__Your instructions__:
Answer these questions from the Scikit-learn method summary.
(a) Which method is described as "Missing values imputation"?
(b) What does preprocessing.OneHotEncoder transform categorical integer features into?
(c) Which method creates a dataset of TF-IDF features?

Scikit-Learn Method Summary

Scikit-learn is a focal point for data science work with Python, so it pays to know which methods you need most. The following list gives you a brief overview of the most important methods used for data analysis.

  • feature_extraction.FeatureHasher

    Usage: Preparing your data

    Description: The hashing trick, allowing you to accommodate a large number of features in your dataset

  • preprocessing.Binarizer

    Usage: Preparing your data

    Description: Create binary variables (feature values to 0 or 1)

  • preprocessing.Imputer

    Usage: Preparing your data

    Description: Missing values imputation

  • preprocessing.MinMaxScaler

    Usage: Preparing your data

    Description: Create variables bound by a minimum and maximum value

  • preprocessing.OneHotEncoder

    Usage: Preparing your data

    Description: Transform categorical integer features into binary ones

  • preprocessing.StandardScaler

    Usage: Preparing your data

    Description: Variable standardization by removing the mean and scaling to unit variance

  • feature_extraction.text.CountVectorizer

    Usage: Preparing your data

    Description: Convert text documents into a matrix of count data

  • feature_extraction.text.HashingVectorizer

    Usage: Preparing your data

    Description: Directly convert your text using the hashing trick

  • feature_extraction.text.TfidfVectorizer

    Usage: Preparing your data

    Description: Creates a dataset of TF-IDF features.

__Source information__:
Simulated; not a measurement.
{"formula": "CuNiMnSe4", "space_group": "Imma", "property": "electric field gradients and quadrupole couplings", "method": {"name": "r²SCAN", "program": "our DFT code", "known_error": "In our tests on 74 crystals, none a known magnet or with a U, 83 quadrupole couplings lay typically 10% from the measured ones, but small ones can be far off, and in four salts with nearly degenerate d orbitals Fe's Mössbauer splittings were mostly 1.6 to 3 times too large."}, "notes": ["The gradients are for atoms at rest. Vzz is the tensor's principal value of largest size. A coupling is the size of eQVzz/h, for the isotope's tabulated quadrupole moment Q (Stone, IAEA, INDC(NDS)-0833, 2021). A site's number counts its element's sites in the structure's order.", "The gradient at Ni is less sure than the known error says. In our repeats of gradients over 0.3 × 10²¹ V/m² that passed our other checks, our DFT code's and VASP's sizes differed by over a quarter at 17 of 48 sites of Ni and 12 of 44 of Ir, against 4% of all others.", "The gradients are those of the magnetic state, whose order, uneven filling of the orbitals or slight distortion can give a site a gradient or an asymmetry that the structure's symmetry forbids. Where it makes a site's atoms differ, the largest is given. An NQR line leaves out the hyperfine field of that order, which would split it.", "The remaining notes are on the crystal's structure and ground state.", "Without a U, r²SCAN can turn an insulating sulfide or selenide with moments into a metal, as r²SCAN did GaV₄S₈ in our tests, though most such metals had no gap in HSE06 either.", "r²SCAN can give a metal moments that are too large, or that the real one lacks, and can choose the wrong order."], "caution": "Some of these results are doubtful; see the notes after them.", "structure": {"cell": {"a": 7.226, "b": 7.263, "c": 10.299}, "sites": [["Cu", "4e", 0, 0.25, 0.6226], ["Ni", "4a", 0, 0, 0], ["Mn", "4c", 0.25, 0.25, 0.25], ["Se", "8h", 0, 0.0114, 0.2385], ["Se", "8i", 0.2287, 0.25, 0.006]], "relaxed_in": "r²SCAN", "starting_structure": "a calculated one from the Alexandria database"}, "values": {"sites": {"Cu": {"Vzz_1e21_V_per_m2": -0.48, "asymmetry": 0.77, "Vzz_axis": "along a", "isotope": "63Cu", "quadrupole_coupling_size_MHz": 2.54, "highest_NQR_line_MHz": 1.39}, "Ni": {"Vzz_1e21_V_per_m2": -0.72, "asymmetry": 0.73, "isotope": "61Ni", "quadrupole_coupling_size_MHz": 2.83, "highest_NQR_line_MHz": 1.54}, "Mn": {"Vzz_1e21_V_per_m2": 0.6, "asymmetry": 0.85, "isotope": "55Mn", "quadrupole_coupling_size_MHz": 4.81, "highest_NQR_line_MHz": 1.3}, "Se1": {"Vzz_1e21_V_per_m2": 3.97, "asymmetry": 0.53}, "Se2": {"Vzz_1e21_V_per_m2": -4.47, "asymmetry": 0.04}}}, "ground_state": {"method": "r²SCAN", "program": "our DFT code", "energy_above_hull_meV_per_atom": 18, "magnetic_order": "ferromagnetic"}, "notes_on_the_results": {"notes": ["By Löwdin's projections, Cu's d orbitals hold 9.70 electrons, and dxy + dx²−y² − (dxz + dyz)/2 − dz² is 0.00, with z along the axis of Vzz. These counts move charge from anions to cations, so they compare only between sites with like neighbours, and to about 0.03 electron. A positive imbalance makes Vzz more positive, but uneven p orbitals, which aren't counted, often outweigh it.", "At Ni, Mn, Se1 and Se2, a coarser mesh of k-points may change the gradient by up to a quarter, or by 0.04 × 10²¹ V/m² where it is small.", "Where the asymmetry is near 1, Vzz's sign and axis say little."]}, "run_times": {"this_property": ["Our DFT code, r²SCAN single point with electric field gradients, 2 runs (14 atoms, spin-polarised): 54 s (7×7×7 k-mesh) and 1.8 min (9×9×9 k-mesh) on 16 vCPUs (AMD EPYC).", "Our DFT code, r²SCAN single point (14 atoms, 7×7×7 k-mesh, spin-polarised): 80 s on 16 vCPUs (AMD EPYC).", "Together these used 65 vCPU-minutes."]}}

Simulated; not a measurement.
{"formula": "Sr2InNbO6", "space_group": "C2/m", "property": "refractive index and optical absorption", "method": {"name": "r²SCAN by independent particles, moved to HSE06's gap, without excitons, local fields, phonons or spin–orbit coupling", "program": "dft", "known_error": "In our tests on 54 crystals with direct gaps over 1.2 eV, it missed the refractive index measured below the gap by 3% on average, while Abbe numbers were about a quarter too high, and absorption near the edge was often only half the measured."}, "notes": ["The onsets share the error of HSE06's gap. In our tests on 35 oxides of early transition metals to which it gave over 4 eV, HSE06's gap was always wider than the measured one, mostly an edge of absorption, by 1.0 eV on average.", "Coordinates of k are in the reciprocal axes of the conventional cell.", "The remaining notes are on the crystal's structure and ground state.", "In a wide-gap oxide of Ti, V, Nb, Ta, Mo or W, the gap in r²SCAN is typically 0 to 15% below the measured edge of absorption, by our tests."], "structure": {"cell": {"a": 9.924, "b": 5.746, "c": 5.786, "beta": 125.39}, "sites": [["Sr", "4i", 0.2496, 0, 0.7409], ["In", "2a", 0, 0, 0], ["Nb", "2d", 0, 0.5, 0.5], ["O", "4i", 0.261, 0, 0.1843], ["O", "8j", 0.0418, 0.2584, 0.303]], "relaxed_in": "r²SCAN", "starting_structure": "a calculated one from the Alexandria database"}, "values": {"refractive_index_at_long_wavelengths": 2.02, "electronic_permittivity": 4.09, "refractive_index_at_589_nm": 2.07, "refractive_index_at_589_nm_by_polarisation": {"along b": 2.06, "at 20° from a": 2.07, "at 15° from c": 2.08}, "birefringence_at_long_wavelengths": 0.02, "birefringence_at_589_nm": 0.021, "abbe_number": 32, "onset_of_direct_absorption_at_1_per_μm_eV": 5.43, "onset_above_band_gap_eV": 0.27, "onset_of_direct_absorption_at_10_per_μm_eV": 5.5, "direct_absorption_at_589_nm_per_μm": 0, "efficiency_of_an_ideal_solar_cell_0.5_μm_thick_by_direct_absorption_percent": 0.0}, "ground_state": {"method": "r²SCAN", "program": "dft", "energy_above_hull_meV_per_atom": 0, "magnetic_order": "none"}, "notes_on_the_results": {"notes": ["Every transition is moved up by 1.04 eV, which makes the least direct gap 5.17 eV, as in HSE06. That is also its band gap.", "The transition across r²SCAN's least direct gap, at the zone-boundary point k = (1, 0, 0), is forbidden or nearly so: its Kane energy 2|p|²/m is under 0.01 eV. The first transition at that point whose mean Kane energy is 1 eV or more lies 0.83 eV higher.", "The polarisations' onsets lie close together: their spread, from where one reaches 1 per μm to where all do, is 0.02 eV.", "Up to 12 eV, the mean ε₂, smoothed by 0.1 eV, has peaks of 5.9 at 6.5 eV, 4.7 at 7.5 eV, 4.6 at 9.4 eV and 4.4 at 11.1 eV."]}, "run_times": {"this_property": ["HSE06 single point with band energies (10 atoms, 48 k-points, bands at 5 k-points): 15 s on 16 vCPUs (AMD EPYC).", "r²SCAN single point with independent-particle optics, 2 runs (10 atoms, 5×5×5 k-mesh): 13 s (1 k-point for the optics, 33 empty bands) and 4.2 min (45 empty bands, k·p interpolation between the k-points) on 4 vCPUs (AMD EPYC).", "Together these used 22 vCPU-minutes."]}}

* * *

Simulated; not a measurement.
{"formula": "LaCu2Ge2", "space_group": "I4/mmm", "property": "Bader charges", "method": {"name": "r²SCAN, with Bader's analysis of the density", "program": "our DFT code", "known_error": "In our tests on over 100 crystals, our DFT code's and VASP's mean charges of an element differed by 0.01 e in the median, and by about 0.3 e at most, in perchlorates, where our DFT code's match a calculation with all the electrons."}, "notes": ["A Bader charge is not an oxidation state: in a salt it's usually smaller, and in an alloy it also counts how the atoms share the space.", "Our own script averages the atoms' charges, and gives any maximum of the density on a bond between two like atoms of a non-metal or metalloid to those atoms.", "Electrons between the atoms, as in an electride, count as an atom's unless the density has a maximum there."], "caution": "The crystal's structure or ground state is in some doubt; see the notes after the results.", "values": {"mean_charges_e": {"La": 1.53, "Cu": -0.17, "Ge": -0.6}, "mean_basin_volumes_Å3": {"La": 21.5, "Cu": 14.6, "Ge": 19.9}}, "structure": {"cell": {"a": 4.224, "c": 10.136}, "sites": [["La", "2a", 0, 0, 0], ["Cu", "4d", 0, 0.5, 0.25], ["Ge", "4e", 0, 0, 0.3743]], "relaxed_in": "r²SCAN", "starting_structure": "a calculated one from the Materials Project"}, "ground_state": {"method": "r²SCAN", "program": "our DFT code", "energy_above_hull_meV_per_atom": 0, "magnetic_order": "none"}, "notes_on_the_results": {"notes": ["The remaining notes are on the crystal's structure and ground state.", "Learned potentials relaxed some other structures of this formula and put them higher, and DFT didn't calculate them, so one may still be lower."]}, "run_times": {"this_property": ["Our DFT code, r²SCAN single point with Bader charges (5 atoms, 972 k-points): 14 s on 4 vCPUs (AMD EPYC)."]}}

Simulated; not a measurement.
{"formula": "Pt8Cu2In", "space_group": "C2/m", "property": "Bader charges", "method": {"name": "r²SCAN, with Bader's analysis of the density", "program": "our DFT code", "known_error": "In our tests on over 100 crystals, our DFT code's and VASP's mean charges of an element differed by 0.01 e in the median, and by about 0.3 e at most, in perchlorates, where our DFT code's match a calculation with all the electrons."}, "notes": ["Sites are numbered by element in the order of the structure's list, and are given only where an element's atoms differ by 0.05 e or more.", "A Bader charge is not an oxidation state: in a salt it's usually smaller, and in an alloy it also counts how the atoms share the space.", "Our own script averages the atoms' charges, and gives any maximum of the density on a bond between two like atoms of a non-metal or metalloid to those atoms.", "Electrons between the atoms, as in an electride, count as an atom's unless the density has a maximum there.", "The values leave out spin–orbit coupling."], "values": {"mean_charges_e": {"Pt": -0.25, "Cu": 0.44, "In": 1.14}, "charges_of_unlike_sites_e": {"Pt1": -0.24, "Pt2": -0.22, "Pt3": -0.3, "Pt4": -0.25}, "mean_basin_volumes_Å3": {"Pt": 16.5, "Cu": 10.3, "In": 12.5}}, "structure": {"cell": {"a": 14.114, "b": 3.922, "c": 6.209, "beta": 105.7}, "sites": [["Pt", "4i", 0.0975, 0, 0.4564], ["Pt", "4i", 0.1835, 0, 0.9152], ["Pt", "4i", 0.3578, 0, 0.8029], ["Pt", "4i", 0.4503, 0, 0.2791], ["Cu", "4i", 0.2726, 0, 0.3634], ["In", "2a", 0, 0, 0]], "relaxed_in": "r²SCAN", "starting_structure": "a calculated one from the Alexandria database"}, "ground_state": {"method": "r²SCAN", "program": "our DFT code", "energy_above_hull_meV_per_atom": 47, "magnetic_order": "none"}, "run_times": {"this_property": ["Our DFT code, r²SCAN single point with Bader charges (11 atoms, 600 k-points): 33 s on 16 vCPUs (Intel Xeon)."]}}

* * *

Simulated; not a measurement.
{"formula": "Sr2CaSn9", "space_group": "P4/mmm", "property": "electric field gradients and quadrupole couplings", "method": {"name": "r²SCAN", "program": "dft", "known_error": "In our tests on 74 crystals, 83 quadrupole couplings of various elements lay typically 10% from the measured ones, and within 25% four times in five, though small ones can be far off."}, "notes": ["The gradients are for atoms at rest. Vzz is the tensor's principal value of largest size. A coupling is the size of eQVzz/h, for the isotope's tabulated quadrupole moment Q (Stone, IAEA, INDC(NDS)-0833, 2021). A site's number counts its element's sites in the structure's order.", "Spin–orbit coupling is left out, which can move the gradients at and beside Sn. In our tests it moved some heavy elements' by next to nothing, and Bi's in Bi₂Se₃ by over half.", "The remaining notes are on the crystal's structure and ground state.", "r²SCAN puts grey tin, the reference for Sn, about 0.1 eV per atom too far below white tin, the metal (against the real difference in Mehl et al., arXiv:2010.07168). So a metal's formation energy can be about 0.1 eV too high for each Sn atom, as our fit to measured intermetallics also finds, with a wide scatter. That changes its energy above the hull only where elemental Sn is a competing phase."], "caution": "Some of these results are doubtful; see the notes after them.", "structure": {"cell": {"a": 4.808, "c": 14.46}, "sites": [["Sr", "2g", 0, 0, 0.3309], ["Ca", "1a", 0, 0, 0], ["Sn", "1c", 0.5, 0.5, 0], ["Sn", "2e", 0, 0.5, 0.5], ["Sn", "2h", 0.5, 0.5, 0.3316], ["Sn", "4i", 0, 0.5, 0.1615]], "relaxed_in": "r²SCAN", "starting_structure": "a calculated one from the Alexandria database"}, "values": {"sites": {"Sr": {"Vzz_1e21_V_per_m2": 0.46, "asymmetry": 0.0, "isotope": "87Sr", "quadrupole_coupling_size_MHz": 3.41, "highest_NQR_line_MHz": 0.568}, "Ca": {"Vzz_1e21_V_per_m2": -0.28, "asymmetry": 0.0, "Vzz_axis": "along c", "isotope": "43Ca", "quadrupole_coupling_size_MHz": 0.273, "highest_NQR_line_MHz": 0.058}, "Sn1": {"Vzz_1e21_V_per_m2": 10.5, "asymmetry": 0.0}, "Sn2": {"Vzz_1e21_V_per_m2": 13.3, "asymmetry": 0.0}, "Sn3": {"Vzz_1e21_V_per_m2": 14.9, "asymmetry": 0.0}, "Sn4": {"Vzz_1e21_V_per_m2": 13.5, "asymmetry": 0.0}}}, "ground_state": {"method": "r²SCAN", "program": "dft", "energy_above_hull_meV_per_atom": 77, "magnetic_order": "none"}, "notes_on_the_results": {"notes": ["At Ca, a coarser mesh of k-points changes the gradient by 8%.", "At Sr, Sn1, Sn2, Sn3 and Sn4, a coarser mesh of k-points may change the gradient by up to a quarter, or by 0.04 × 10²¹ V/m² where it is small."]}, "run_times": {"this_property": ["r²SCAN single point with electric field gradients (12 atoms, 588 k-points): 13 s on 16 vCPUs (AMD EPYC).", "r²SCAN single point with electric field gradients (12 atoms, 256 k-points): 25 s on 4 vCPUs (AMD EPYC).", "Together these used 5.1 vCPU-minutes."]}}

__Answer space__:
(a) preprocessing.Imputer
(b) Binary ones
(c) feature_extraction.text.TfidfVectorizer